Wednesday, September 7, 2011

Labor Day: U.S. Has Fifth Lowest Union Density in the OECD

As was reaffirmed by Vice-President Biden on Labor Day, the American middle class was originally built by the labor movement. That unions have been declining in this country for decades is not exactly news. But where does the U.S. stand relative to the other industrialized democracies of the Organization for Economic Cooperation (OECD)? The obvious measure of the strength of the labor movement is the proportion of the workforce that is unionized, usually referred to as union density (although it is well known that the French labor movement is far stronger than its low union density would suggest).

The short answer is that the U.S. ranks 30th of the 34-member OECD. U.S. union density stood at only 11.4% in 2010, significantly below the OECD average of 18.1% last year. The only OECD countries with a lower proportion of labor organized are Estonia (8.0%), France (7.6% in 2008), South Korea (10.0% in 2009), and Turkey (5.9% in 2009).
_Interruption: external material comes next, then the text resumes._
Calculated properties

At the rev-vdW-DF2 level, CNH adsorbed on the Ru (0001) facet shows a closest C(ads)–Ru(surf) contact of 2.02 angstrom, a closest N(ads)–Ru(surf) contact of 2.20 angstrom, an adsorbate C–N bond length of 1.31 angstrom and an adsorbate N–H bond length of 1.03 angstrom.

Examining some of the data, we see that the U.S. is not alone in seeing a decline in union density:

Country                       Density 1999          Density 2010

G-7

Canada                       28.1%                    27.5%
France                          8.1%                      7.6% (2008)
Germany                     25.3%                    18.6%
Italy                            35.4%                     35.1%
Japan                          22.2%                     18.4%
United Kingdom           30.1%                     26.5%
United States               13.4%                     11.4%

Other Countries

Australia                      24.9%                     18.0%
Finland                        76.3%                     70.0% (highest density in 2010)
Ireland                         39.0%                      30.7% (2009)
Sweden                       80.6%                      68.4% (highest density in 1999)
OECD Average             21.0%                     18.1%

Source: http://stats.oecd.org/Index.aspx, then click on “Labour,” “Trade Union,” and “Trade Union Density.”

The reasons for this general trend are in dispute, though globalization is one likely culprit. I'll have to leave that debate for another time.

For now, I simply want to emphasize how low the American unionization rate is, and how that bodes ill for the middle class. We are, of course, currently seeing an attack on public sector unions in many states, which threatens tens of thousands of middle class jobs and reduced pay and benefits for hundreds of thousands of workers.

To end on a more positive note, it's interesting that Canada, a country like the U.S. in many ways (in particular, economists would describe as both relatively “labor-scarce” by global standards, an issue I will discuss in more detail in future posts), has not seen the same sort of deterioration in union density that the U.S. has. Paul Krugman, in The Conscience of a Liberal, makes a great deal of this comparison to argue that union decline in the U.S. was not inevitable and could be reversed. I hope he's right.